Once we reached the top, there was a short walk from the station up to a restaurant and a path leading farther up to the Rothorn Kulm. Frank walked up to the Kulm but I stayed back and took pictures from the overlook.

We walked back down the path to the station just in time to catch the next train. The slow ride down was as great as the ride up. In this direction, we could really see the views of the Brienzersee and the mountain side. As we were descending, we passed some children rounding up the cows and goats from the mountainside and trying to take them down to the ranch. One of the smaller boys spotted the train and raced it down to the barn so that he could wave to all of us when we passed.

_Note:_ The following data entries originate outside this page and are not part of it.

First-principles data

Formula & Space group & Theory & Result & measured \\
\hline
tetragonal Sc2Mg & I4/mmm & r²SCAN & local magnetic moment on Sc 0.38 μ_B & - \\
Ti4GeN3 & P63/mmc & r²SCAN & C11 400 GPa; C12 136 GPa; C13 142 GPa; C33 387 GPa; C44 157 GPa & - \\
rhombohedral Y3S2 & R-3m & r²SCAN & imaginary part of the interband dielectric function at 3 eV 4.0; imaginary part of the interband dielectric function at 5 eV 4.0 & - \\
rhombohedral Ti2V(PO4)3 & R-3c & r2SCAN+U shifted to the HSE06 gap & n_∞ 2.98; ε_∞ 8.89; refractive index at a wavelength of 589 nm 1.83; long-wavelength refractive-index anisotropy 2.516; optical birefringence at 589 nm 0.223; direct absorption onset at α = 1 μm⁻¹ 0.41 eV & - \\
monoclinic Ba4InI2Br & P2/m & r2SCAN+rVV10 & average Bader volume of Ba 32.7 Å³; average Bader volume of In 60.4 Å³; average Bader volume of I 53.7 Å³; average Bader volume of Br 41.7 Å³ & - \\
tetragonal ordered Cd0.5Zn0.5Se2C2N2 & I-4 & r2SCAN shifted to the HSE06 gap & ordinary index n_o at 589 nm (E ⊥ c) 2.05; c-axis refractive index at 589 nm 1.94 & - \\
trigonal KAgCeBr6 & P-31c & r2SCAN+rVV10 & E_form -1.51 eV per atom & - \\
tetragonal ordered YCu2Ge1.5Si0.5 & P-4m2 & r²SCAN & Ge 4p orbital occupancy per atom 3.3; germanium 4p band centre (filled states only, Fermi level at zero) -3.46 eV; Si 3p orbital occupancy per atom 3.0; silicon 3p band centre (filled states only, Fermi level at zero) -3.93 eV & - \\
orthorhombic SrNiIn4 & Cmcm & r²SCAN & rigidity modulus 31.4 GPa; Young modulus 79.4 GPa; negative ratio of transverse to axial strain 0.26; D_calc 7.14 g/cm³; bulk modulus B 56.1 GPa; elastic anisotropy index Aᵁ 0.32 & - \\
orthorhombic YSc4Se6 & Cmcm & r²SCAN & E_form -1.95 eV per atom & - \\
Y4RhPd3 & Pmm2 & r²SCAN & absorption cross section per unit volume of a small sphere in water from 400 to 700 nm 19 μm²/μm³; absorption cross section per unit volume of a small sphere in water from 700 to 1350 nm 6.4 μm²/μm³ & - \\
monoclinic CsMnS2 & C2/m & r2SCAN+rVV10 & E_form -1.19 eV per atom & - \\
orthorhombic Rh5Ga2Si & Pbam & r²SCAN & V_zz(Ga) 5.31 ×10²¹ V/m²; EFG asymmetry (Ga) 0.20; magnitude of C_Q(Ga) 22.0 MHz; highest nuclear quadrupole resonance frequency of gallium 11.1 MHz; V_zz(Si) 2.62 ×10²¹ V/m²; EFG asymmetry (Si) 0.60 & - \\
Ti5ZnBi3 & P63/mcm & r²SCAN & average Bader volume of Ti 12.7 Å³; average Bader volume of Zn 18.5 Å³; average Bader volume of Bi 29.4 Å³ & - \\
triclinic AgTeI3 & P1 & r2SCAN+rVV10 & average Bader charge of Ag 0.36 e; average Bader charge of Te 0.40 e; average Bader charge of I -0.25 e & - \\
rhombohedral KRuF6 & R-3m & r²SCAN & nearest-neighbour Ru–F distance 1.87 angstrom; nearest-neighbour K–F distance 2.84 angstrom & - \\
C19H14Cl2O3 & P21 & r²SCAN & r²SCAN bandgap excluding SOC 3.46 eV & - \\
monoclinic ThB2O5 & C2/c & r²SCAN & Th 6d orbital occupancy per atom 1.3; occupied Th 6d band center relative to the valence band maximum -3.30 eV; Th 5f orbital occupancy per atom 0.6; occupied Th 5f band center relative to the valence band maximum -2.18 eV; B 2p orbital occupancy per atom 1.0; occupied B 2p band center relative to the valence band maximum -4.41 eV & - \\
orthorhombic Y2Rh5B4 & Fmmm & r²SCAN & absorption cross section per unit volume of a small sphere in water from 400 to 700 nm 18 μm²/μm³; absorption cross section per unit volume of a small sphere in water from 700 to 1350 nm 4.4 μm²/μm³ & - \\
tetragonal Sr2Rh4ZnSb3 & P-4m2 & r²SCAN & real dielectric function ε_1(633 nm) -0.97; imaginary part of the dielectric function at 633 nm 16 & - \\
CaMg6Zn6 & Immm & r²SCAN & imaginary part of the interband dielectric function at 0.5 eV 120; imaginary part of the interband dielectric function at 0.75 eV 74; imaginary part of the interband dielectric function at 1 eV 55; imaginary part of the interband dielectric function at 1.25 eV 42; imaginary part of the interband dielectric function at 1.5 eV 40; imaginary part of the interband dielectric function at 2 eV 20 & - \\
monoclinic ZrV2O6 & Cm & r2SCAN+U & electron effective mass m_n* (density of states) 7.0 m_e; N_C (300 K) 4.6e+20 per cm³; ΔE to next CB (same spin) 0.17 eV; m_h* 22 m_e; m_h* (DOS) 18 m_e; effective DOS N_v (T = 300 K) 2e+21 per cm³ & - \\
cubic VCrMnIr & F-43m & r²SCAN & volume 13.6 Å³/atom & - \\
Zr6ZnGa5 & Immm & r²SCAN & imaginary part of the interband dielectric function at 3 eV 17; imaginary part of the interband dielectric function at 5 eV 10 & - \\
orthorhombic Zr2PtN & Cmcm & r²SCAN & resistivity–mean free path product along the worst axis 19.4 ×10⁻¹⁶ Ω m² & - \\
triclinic Rh4IrPt5 & P-1 & r²SCAN & electronic DOS at the Fermi energy 1.49 per eV per atom & - \\
triclinic Mg3In2Ga2 & P-1 & r²SCAN & V_zz(In) 6.25 ×10²¹ V/m²; EFG asymmetry (In) 0.75; magnitude of C_Q(In) 117 MHz; highest nuclear quadrupole resonance frequency of indium 18.5 MHz; V_zz(Ga) -5.60 ×10²¹ V/m²; EFG asymmetry (Ga) 0.75 & - \\
tetragonal TbScSb & P4/nmm & r2SCAN+rVV10 & magnetic moment at the scandium sites with 4f moments omitted 0.27 μ_B & - \\
triclinic C4H12FeN10S4 & P-1 & r2SCAN+rVV10 & volume 10.6 Å³/atom & volume = 11.52 Å³/atom (273 K, diffraction) \\
trigonal RbGdMo2O8 & P-3m1 & r²SCAN & Mo 4d orbital occupancy per atom 3.4; occupied Mo 4d band center relative to the valence band maximum -3.18 eV; O 2p orbital occupancy per atom 4.8; occupied O 2p band center relative to the valence band maximum -1.48 eV & - \\
monoclinic C12H16S2 & Pc & r2SCAN+rVV10 & nearest-neighbour C–H distance 1.09 angstrom; nearest-neighbour C–C distance 1.21 angstrom; nearest-neighbour C–S distance 1.67 angstrom & - \\
HfTiW & Imma & r²SCAN & Hf 5d orbital occupancy per atom 3.0; hafnium 5d band centre (filled states only, Fermi level at zero) -1.20 eV; Ti 3d orbital occupancy per atom 2.9; titanium 3d band centre (filled states only, Fermi level at zero) -1.17 eV; W 5d orbital occupancy per atom 5.2; tungsten 5d band centre (filled states only, Fermi level at zero) -1.72 eV & - \\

When we reached Brienz bahnhof, there was still time to have a little walk through the town. Brienz is noted for its woodcarving. The first shop we saw was a woodcarving shop. Being Sunday evening, it was closed of course. The windows; however, were quite interesting. There was a beautifully carved Nativity scene with a stable, two figures sitting at a table, two dachshunds (I wanted one but never made it back to get it), and miscellaneous other carvings. The other window had a display of carving tools and wood pieces. As we walked through town, we spotted signs that displayed the carving talents of the town, and of course, there was a large carved statue of two marmots. Somehow, the Swiss had an infatuation with marmots. We never did learn why.

After our walk we decided that we should think about dinner. We had passed the Steinbock Restaurant with the wood carved fish sign and had read that Brienz was a very good town to have fresh fish. The restaurant was very quaint with a lot of atmosphere to it so we chose to sit inside that evening. Frank who had his mind on fish since we first entered the town of Brienz selected the Fera Fish in a Saffron Sauce. I, on the other hand, chose the Rosti with Vegetables, Cheese and Egg. They both were excellent selections. Before the main course, we had a salad. There is some type of creamy dressing that the Swiss make that is absolutely delicious. We had it many times during the trip. After dinner we "forced" ourselves to share a piece of apple strudel with vanilla sauce. A tourist can't get enough strudel in Switzerland!

As we left the Steinbock's, we were surprised to see that it was raining. Armed with water repellent gear, we walked back through town to the bahnhof, and waited for the next train to Interlaken Ost. From there we took the train to Thun and then the bus back to Gwatt.

(Hint: Get a lightweight rainproof jacket and small travel umbrella to keep in your backpack. In the mountains, you never know when a rain cloud will be over you. LL Bean online has a great lightweight Gortex jacket that we have. It worked really well for the trip.)